_Problem_
Use the question and answer about two towers to reply to the following.
1. What is the horizontal distance between the two towers?
2. Which value is listed as option C?
3. According to the hint, what was used to find the height of the first tower?

_Document excerpt_
-.-.-

Question

The horizontal distance between two towers is \[60m\] and the angle of depression of the top of the first tower as seen from the top of the second is \[{30^ \circ }\]. If the height of the second tower is \[90m\] then the height of the first tower is
A. \[90m\]
B. \[(150 - 60\sqrt 3 )m\]
C. \[(150 - 20\sqrt 3 )m\]
D. None of these

Answer 1

Hint: It is given that the angle of the depression is seen from the second tower which concludes that the height of the second is more than that of the first tower . Always draw a figure with given data. We have made use of trigonometric ratios to find out the height of the first tower. Different ratios have different values like perpendicular , base hypotenuse .

Complete step-by-step answer:
For better understanding we have to draw a figure with given measurements .

-.-.-

_Supplied entries_
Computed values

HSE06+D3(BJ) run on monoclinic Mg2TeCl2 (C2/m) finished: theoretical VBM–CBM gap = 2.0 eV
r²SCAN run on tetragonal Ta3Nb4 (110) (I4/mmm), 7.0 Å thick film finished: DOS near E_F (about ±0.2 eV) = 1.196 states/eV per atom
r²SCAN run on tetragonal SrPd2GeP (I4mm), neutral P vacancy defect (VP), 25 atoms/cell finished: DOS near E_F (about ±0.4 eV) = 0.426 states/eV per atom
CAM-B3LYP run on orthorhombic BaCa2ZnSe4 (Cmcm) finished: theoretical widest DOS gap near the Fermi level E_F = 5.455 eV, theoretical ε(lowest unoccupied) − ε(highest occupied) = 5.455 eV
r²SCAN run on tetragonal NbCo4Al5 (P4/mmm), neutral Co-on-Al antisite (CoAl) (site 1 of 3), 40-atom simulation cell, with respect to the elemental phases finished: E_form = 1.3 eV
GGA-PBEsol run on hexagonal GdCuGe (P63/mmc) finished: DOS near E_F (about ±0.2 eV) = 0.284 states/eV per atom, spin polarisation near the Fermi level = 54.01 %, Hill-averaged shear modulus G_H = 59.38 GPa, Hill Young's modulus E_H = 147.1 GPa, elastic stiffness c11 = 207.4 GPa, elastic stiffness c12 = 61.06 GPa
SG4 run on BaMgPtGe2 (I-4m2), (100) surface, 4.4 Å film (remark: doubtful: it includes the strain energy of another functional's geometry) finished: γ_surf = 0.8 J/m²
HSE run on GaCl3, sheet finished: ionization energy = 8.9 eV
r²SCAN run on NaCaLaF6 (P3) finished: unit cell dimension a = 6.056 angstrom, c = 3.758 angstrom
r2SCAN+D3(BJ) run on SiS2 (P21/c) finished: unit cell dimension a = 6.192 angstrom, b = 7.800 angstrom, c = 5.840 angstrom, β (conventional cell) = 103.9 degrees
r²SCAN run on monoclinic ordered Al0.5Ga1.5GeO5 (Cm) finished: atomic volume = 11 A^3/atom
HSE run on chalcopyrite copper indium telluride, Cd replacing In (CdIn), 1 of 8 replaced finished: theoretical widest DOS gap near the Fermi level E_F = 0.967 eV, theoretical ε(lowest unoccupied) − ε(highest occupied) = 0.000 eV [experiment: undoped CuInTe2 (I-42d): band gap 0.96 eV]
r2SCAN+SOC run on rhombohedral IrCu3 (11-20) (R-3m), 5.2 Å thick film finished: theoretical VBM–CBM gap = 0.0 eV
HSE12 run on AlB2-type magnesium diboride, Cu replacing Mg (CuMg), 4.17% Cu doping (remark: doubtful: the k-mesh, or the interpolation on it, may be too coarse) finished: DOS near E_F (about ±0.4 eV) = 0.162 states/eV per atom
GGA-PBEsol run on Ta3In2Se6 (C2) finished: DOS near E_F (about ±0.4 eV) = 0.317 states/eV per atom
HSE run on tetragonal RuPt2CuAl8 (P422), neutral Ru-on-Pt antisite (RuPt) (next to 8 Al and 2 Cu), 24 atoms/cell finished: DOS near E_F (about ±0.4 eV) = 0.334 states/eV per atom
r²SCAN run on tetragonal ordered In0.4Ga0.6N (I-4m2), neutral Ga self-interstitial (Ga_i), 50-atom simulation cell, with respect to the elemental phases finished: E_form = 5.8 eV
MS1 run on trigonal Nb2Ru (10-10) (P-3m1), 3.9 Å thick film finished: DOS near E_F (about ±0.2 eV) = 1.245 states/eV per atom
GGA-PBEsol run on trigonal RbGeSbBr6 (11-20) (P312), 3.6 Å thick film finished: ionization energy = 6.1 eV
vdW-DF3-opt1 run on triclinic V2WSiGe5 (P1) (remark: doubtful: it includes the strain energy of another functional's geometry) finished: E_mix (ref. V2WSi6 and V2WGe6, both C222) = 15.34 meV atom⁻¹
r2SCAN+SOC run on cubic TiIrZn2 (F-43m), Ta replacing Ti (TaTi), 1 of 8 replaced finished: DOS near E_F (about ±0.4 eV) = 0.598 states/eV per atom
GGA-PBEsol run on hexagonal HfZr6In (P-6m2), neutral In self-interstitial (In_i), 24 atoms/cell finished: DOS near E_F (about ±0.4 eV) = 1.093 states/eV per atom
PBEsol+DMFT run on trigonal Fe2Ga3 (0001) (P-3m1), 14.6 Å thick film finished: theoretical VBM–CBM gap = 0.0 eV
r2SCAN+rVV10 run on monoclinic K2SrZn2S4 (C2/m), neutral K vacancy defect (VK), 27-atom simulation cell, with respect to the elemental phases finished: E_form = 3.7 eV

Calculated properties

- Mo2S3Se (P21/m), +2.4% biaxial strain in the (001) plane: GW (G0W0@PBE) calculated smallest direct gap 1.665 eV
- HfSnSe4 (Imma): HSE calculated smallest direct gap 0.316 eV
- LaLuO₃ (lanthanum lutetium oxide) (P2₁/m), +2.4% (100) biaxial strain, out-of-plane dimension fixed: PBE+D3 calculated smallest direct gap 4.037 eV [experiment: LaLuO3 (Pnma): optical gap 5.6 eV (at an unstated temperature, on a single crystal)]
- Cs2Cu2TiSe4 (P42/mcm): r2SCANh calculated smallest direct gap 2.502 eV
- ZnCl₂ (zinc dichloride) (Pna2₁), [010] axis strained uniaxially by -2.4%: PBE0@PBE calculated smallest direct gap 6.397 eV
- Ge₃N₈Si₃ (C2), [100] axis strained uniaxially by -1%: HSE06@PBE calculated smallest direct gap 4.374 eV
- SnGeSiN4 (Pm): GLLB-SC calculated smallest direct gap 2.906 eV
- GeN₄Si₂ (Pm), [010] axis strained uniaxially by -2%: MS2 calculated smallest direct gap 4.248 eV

-.-.-

_Output of the exercise_
1. \[60m\]
2. \[(150 - 20\sqrt 3 )m\]
3. Trigonometric ratios